Text passage →
=== Section Start ===

During the late 1990s and early 2000s several electric cars were produced in limited quantities as a result of the California Air Resources Board (CARB) mandate for more fuel-efficient zero-emissions vehicles. Popular models available in California included the General Motors EV1 and the Toyota RAV4 EV.^[25][26] The U.S. DoE and EPA rating for on board energy efficiency for these electric vehicles was expressed as kilowatt hour/mile (KWh/mi), the most commonly known metric in science and engineering for measuring energy consumption, and used as the billing unit for energy delivered to consumers by electric utilities.^[27]

In order to address the Corporate Average Fuel Economy (CAFE) regulations mandated by the U.S. Congress in 1975, the U.S. Department of Energy established in July 2000 a methodology for calculating the petroleum-equivalent fuel economy of electric vehicles on a well-to-wheel basis. The methodology considers the upstream efficiency of the processes involved in the two fuel cycles. The energy content of gasoline is reduced from 33,705 Wh/gal to 83% of that, or about 27,975 Wh/gal well-to-tank, to account for the energy used in refinement and distribution. Similarly, the energy value for electricity produced from fossil fuel is reduced to 30.3% due to energy lost in generation and transmission, according to the national average. This is normalized to the previous gasoline value, resulting in a well-to-vehicle gasoline-equivalent energy content of electricity of only 12,307 Wh/gal.^[14]

The formula also includes a "fuel content factor" of ⁠1/0.15⁠ (about 6.667) to benefit electric vehicles, raising the value from 12,307 to 82,049 Wh/gal. This reward factor is intended provide an incentive for vehicle manufactures to produce and sell electric vehicles, as a higher equivalent fuel economy for EVs improves the carmaker overall fleet fuel economy levels in complying with the CAFE standards, and Congress anticipated that such an incentive would help accelerate the commercialization of electric vehicles. The incentive factor chosen by DoE for EVs is the same ⁠1/0.15⁠ factor already applied in the regulatory treatment of other types of alternative fuel vehicles.^[14] When all factors are considered in DoE's formula, the energy efficiency or equivalent fuel economy of electric vehicles increases, being calculated in miles per the petroleum-equivalency factor of 82,049 Wh/gal rather than miles per the usual gasoline gallon equivalent of 33,705 Wh/gallon, for the purposes of CAFE credits to manufacturers.^[27]

The Automotive X Prize competition was intended to encourage development of automobiles that would be capable of operating 100 miles on a gallon of gasoline (mpg). Comparison of electric vehicles to vehicles that carried their own engine was debated, since the notion of a miles per gallon equivalent as a metric for electric vehicles made the competition trivial for electric vehicles and a corresponding miles per gallon as a metric for the others extremely difficult for the others. Miastrada Company made the case that this defeated the purpose of the competition, to no avail. In April 2007, as part of Draft Competition Guidelines released at the New York Auto Show, MPGe was announced as the main merit metric for the Progressive Insurance Automotive X Prize, a competition developed by the X Prize Foundation for super-efficient vehicles that can achieve at least 100 MPGe.^[28] In February 2009, Consumer Reports announced that, as part of a partnership with the X Prize Foundation, they planned to report MPGe as one of several measures that will help consumers understand and compare vehicle efficiency for alternative fuel vehicles.^[29]

Old Monroney label for electric cars showing in prominent larger font the fuel economy rating in kWh/100 miles for the 2009 Mini E

New Monroney label for electric cars showing in prominent larger font the fuel economy rating in miles per USgallon gasoline equivalent for the 2011 Nissan Leaf. The rating in kWh/100 miles is shown below MPG-e in smaller font.

=== Section End ===

Work instruction →
Using the text on fuel economy ratings for electric vehicles, answer these questions.
(a) In which month and year did the U.S. Department of Energy establish its methodology for calculating the petroleum-equivalent fuel economy of electric vehicles?
(b) To what value in Wh/gal does the "fuel content factor" raise 12,307 Wh/gal?
(c) At which event were the Draft Competition Guidelines released in April 2007?

Record set →
=== Section Start ===

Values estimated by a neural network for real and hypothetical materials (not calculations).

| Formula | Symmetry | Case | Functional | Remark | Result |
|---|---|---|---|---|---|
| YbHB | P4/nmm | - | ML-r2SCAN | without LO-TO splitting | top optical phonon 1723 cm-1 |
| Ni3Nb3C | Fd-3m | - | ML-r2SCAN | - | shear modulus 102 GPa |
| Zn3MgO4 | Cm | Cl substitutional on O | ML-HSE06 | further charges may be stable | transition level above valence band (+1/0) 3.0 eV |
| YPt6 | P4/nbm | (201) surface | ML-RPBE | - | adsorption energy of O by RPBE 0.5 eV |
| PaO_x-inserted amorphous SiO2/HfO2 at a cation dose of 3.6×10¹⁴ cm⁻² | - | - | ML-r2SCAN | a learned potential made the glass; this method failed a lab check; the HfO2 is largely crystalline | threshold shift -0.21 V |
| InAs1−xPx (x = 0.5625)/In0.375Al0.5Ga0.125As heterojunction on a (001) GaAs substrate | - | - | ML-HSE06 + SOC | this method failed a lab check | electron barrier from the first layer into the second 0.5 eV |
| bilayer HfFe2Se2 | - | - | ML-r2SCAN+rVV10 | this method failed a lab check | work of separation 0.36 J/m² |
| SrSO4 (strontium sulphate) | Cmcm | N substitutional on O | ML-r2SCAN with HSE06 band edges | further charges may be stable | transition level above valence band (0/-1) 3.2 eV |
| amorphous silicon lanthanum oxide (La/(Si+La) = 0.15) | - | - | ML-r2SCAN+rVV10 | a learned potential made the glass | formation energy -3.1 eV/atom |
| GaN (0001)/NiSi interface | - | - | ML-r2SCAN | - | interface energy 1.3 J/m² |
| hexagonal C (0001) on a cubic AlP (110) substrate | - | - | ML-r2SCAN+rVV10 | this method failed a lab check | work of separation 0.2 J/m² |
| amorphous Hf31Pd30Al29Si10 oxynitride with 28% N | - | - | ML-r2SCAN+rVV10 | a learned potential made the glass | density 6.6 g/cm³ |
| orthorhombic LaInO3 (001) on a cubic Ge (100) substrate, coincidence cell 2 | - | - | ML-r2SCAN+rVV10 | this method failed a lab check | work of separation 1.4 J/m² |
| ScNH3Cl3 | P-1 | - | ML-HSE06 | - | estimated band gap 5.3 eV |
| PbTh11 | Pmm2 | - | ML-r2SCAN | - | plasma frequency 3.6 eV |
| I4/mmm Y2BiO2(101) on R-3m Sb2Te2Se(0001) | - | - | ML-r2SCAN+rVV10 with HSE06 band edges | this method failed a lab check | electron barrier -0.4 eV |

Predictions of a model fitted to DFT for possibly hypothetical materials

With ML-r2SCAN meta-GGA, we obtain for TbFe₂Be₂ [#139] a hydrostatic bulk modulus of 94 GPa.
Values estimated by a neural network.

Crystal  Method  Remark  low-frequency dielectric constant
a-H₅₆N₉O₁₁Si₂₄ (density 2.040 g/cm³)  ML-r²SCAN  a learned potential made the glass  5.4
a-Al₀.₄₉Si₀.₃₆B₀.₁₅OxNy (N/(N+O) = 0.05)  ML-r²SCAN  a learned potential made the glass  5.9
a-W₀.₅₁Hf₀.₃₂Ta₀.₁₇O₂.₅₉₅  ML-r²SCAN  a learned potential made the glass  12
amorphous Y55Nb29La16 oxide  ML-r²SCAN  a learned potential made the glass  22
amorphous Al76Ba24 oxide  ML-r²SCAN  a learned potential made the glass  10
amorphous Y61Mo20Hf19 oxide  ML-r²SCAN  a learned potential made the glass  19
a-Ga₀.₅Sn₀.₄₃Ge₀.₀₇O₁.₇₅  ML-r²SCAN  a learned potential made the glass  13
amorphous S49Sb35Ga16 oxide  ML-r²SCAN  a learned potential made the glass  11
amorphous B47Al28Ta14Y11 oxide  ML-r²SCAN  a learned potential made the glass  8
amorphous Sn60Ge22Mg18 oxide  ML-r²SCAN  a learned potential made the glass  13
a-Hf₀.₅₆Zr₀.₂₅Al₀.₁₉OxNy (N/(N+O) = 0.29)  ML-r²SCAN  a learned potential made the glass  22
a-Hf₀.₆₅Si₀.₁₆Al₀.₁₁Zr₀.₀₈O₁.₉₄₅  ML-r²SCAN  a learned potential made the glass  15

=== Section End ===

Written solution →
(a) July 2000
(b) 82,049 Wh/gal
(c) The New York Auto Show